Harare, September 01: Zimbabwe’s government is demanding 50 per cent of all investments in the country’s diamond wealth, local media reported Tuesday.
“With diamonds, we want 50-50 per cent shareholding in joint ventures with investors,” Mines Minister Obert Mpofu was quoted by the state-controlled Herald newspaper as telling a parliamentary committee on mining. “That’s not negotiable.”
Mpofu said the government was drafting legislation to put its stake into law.
Zimbabwe has three diamond mines, one of which, the Chiadzwa diamond field in eastern Zimbabwe, is controlled by the state. The military has been accused of gross human rights abuses against diamond diggers and residents in Chiadza, prompting calls for Zimbabwe’s suspension from the global diamond trade.
After visiting the area in June the Kimberley Process – a global watchdog that tries to prevent trade in diamonds that fuel conflict – called for the military be withdrawn and Zimbabwe’s diamond sales to be halted for at least six months.
Mpofu on Tuesday again insisted that the troops would only be withdrawn once “adequate (private) security is in place.”
He also told the committee that the government was planning on revoking all current privately-held mining claims because they were “not doing any work” on the claims.
The government was drafting regulations “rescinding everything,” he said. Future claim holders would have to prove they were developing their claims, he said.
His remarks follow his assurances to investors at a conference this year that the government was preparing an “investment-friendly” package for foreign mining companies. Mpofu had hinted then that the government would scrap proposals for a 51 per cent government stake in investments.
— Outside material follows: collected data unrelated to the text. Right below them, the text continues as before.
Calculated properties

rev-vdW-DF2//r2SCAN+rVV10 run on α-cristobalite SiO2(101) with 4.9 Q3 silanols (single Si-OH) per nm², reaction O-HfCl3* + MeNH2 → O-HfCl2(NHMe)* + HCl (co-reactant's ligand exchange; following O-H* + HfCl4 → O-HfCl3* + HCl; the grafted Hf is bonded to one O and one OH of the surface), 1.63 nm² surface cell (remark: r2SCAN+rVV10 missed its lab check on barriers; a lower path may exist; the saddle may be that of another motion) finished: activation energy from the adsorbed state = 1.90 eV, TS energy vs. separated reactants = 0.63 eV, backward barrier from the adsorbed products = 0.11 eV, overall barrier height, largest energy difference between any state and a later, higher one, counting desorption = 2.07 eV
PBE0-D3(BJ) on r2SCAN+rVV10 geometries run on Al2O3 glass, reaction Al-O + H2O → Al-OH + H-O of one molecule with one Al-O bond, one scissile bond of 1.72 Å selected for a low-lying transition state, with 4 O around the target Al and 3 Al around the leaving O, whose other bonds are at 127° and 148° to it (remark: barely checked against measurements; a learned potential made the glass; other bonds change too; probably about 0.2 eV too low, to judge by coupled cluster on molecules; the search is unsure in glasses with a metal; includes the molecule's move from another atom, where it may react more easily; the attacked bond doesn't fully break; a higher saddle may lie on the way) finished: reaction barrier measured from the molecule's most stable state beside the bond = 0.47 eV
r2SCAN+rVV10 run on bare Mo(110), reaction Hf(NMe2)4 → C8H23HfN4* + H* (by C-H scission; Hf(NMe2)4 = tetrakis(dimethylamido)hafnium), 1.12 nm² cell (remark: this method missed its lab check on barriers) finished: activation barrier from the adsorbed state = 0.47 eV, apparent activation energy relative to the separated reactants = -3.25 eV
HSE06-D3(BJ)//r2SCAN+rVV10 run on 2×1-reconstructed Si(100) with both atoms of each dimer terminated by one H apiece, reaction Hf(NEtMe)4 → Hf(NEtMe)3* + NEtMe* (opening one of the surface's Si-Si bonds; Hf(NEtMe)4 = tetrakis(ethylmethylamido)hafnium), 1.18 nm² supercell (remark: r2SCAN+rVV10 missed its lab check on barriers; crowded by its periodic images) finished: activation barrier from the adsorbed state = 1.26 eV, apparent activation energy relative to the separated reactants = 0.30 eV
ωB97M-V//r2SCAN+rVV10 run on F-terminated Si0.5Ge0.5(100)-(2×1) surface with one F per dimer atom, etch step (*Ge)2GeF2 + HF(g) → (*Ge)GeF3 + *GeH (HF breaking the Ge-Ge back bond; once the site has reacted with 1 F2), 1.22 nm² surface cell (remark: r2SCAN+rVV10 missed its lab check on barriers; one random arrangement of the alloy) finished: activation energy from the adsorbed state = 2.12 eV, E_TS relative to the separated reactants = 1.58 eV, E_b,rev = 1.65 eV
ωB97M-V//r2SCAN+rVV10 run on uncovered amorphous HfO2 surface, etch step PF3(g) → F (on 1 Hf) + PF2 (on 1 O) (PF3 breaking its P-F bond), 1.19 nm² surface cell (remark: not checked against measurements; a lower path may exist; one patch of a glass that a learned potential made) finished: activation energy from the adsorbed state = 0.14 eV, E_TS relative to the separated reactants = -0.73 eV, E_b,rev = 1.45 eV
ωB97M-V//r2SCAN+rVV10 run on β-Si3N4(0001) with 6.0 F and 6.0 NH per nm², ligand transfer F* + HCl → Cl* + HF, which hands Cl to a top Si atom (originally bonded to 3 N and 1 F), 1.50 nm² cell (remark: r2SCAN+rVV10 missed its lab check on barriers) finished: activation energy from the adsorbed state = 2.23 eV, E_TS relative to the separated reactants = 1.98 eV, backward barrier from the adsorbed product state = 1.59 eV, maximum energy climb along the path through desorption, from any state to a later one = 2.23 eV
r2SCAN+rVV10 run on Ru(0001) with 4.0 Cl per nm² on its terrace, etch step *RuO3 + *Cl → RuO3Cl(g) (the Ru is an adatom, and takes Cl from the terrace), 1.01 nm² cell (remark: not checked against measurements; a higher saddle may lie on the way; a lower path may exist; a structure isn't fully relaxed) finished: energy barrier = 1.20 eV
RPBE//r2SCAN+rVV10 run on bare Cu(111), reaction MoCp2H2 → C10H11Mo* + H* (by C-H scission; MoCp2H2 = bis(cyclopentadienyl)dihydridomolybdenum), 0.88 nm² cell (remark: r2SCAN+rVV10 missed its lab check on barriers) finished: activation barrier from the adsorbed state = 1.14 eV, apparent activation energy relative to the separated reactants = 1.52 eV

Prime Minister Morgan Tsvangirai, President Robert Mugabe’s partner in the six-month-old coalition government, had also said government would scale back its demands.
Industry executives have warned that a 50-per-cent state stake could deter investors at a time when the cash-strapped government is desperate for revenue.
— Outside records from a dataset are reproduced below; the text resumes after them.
Computed values

| crystal | system | theory | remark | result |
|---|---|---|---|---|
| H diffusion in tetragonal MoSi2 from the subsurface toward the Si-terminated (112) facet | the most weakly bound atom of an adsorbed layer of 9.7 H atoms/nm² (8 per cell), with the others left on the surface, from its most stable site 2.15 to 4.3 Å deep to that up to 2.15 Å deep | rev-vdW-DF2 | not checked against measurements; a lower minimum on the inner side makes the barrier from there higher | overall barrier height excluding zero-point energy 0.21 eV; ZPE(TS) − ZPE(IS) -0.07 eV; attempt frequency ν_0 (T = 300 °C) 1.2e+13 s⁻¹ |
| α-cristobalite SiO2(101) with 4.9 single silanols per nm² | etch step (*O)Si(OH)3 + H3PO4(g) → *OH + Si(OH)3(OPO(OH)2)(g) (H3PO4 breaking the last Si-O back bond; once the site has reacted with 2 H2O), 1.63 nm² cell | HSE06-D3(BJ)//r2SCAN+rVV10 with a CCSD(T) cluster correction | r2SCAN+rVV10 missed its lab check on barriers; a better way to the gas may need less | effective barrier (largest energy rise from an earlier to a later state along the pathway, including desorption) 2.00 eV |
| H-terminated Si(110) (one H per surface Si atom) | etch step (*Si)SiH3 + H(g) → *Si• + SiH4(g) (H• breaking the last Si-Si back bond; once the site has reacted with 2 H2), 1.25 nm² cell | HSE06-D3(BJ)//r2SCAN+rVV10 | this method missed its lab check on barriers; no saddle was found; semilocal DFT tends to lower or remove radicals' barriers | effective barrier (largest energy rise from an earlier to a later state along the pathway, including desorption) 0.34 eV |
| O diffusion into the Cu(100) surface | 1.7 O atoms/nm², from its most stable site on the surface to that up to 2.15 Å deep | r2SCAN+rVV10 on rescaled rev-vdW-DF2 geometries | - | overall barrier height excluding zero-point energy 2.64 eV |
| N diffusion into the Ru(0001) surface | 1.7 N atoms/nm², from its most stable site on the surface to that up to 2.15 Å deep | BEEF-vdW on rescaled rev-vdW-DF2 geometries | - | overall barrier height excluding zero-point energy 2.70 eV |
| Si0.5Ge0.5(100) (2×1) reconstruction with one Cl on each atom of the dimers | etch step (*Si)SiCl3 → *SiCl + SiCl2(g) (SiCl2 leaving; once the site has reacted with 2 Cl2), 1.22 nm² cell | ωB97M-V//r2SCAN+rVV10 | r2SCAN+rVV10 missed its lab check on barriers; a better way to the gas may need less; includes the strain of a crowded layer; one random arrangement of the alloy | overall activation energy with desorption included, taken as the largest climb from any state to a later one 0.90 eV |
| Si in-diffusion at Al/Ni-terminated NiAl(110) | 1.4 Si atoms/nm², from its most stable site on the surface to that 2.15 to 4.3 Å deep | RPBE on rescaled rev-vdW-DF2 geometries | not checked against measurements | overall barrier height excluding zero-point energy 3.73 eV |
| Re(0001) with 1.0 Cl/nm² on the terrace | etch step *Re + *Cl → ReCl(g) (the Re is an adatom, and takes Cl from the terrace), 1.05 nm² cell | r2SCAN+rVV10 | not checked against measurements; the open-shell product is less sure | overall activation energy with desorption included, taken as the largest climb from any state to a later one 6.84 eV |
| N outdiffusion at Mo(321) (stepped surface) | 1.8 N atoms/nm², from its most stable site 2.15 to 4.3 Å deep to that up to 2.15 Å deep | BEEF-vdW on rescaled rev-vdW-DF2 geometries | - | overall barrier height excluding zero-point energy 0.86 eV |
| W(110) with 8.0 F/nm² on the terrace | etch step *WF3 + *F → WF4(g) (the W is an adatom, and takes F from the terrace), 1.13 nm² cell | RPBE//r2SCAN+rVV10 | not checked against measurements; a higher saddle may lie on the way; a structure isn't fully relaxed | overall activation energy with desorption included, taken as the largest climb from any state to a later one 2.67 eV |
| inward diffusion of H at the Pt(111) surface | the most weakly bound atom of an adsorbed layer of 14.8 H atoms/nm² (7 per cell), with the others left on the surface, from its most stable site up to 2.15 Å deep to that 2.15 to 4.3 Å deep | RPBE on rescaled rev-vdW-DF2 geometries | not checked against measurements | overall barrier height excluding zero-point energy 0.19 eV |
| N diffusion into the Ir(111) surface | the most weakly bound atom of an adsorbed layer of 10.3 N atoms/nm² (6 per cell), with the others left on the surface, from its most stable site up to 2.15 Å deep to that 2.15 to 4.3 Å deep | rev-vdW-DF2 | not checked against measurements | overall barrier height excluding zero-point energy 2.21 eV; ZPE(TS) − ZPE(IS) -0.04 eV; attempt frequency ν_0 (T = 300 °C) 9.8e+12 s⁻¹ |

They blame the international recession and uncertainty over governments’ plans for mining for the reduced activity at mining concessions.
The government seized the Chiadzwa field from British-based Africa Resources Limited in 2007, allowed unlicensed diggers to overrun it and in November last year, drove them off in a military crackdown and gave it to the bankrupt, state-owned Zimbabwe Mining Development Company.
In a year of operations the state had earned only 8.2 million dollars from the Chiadza fields, Mpofu said.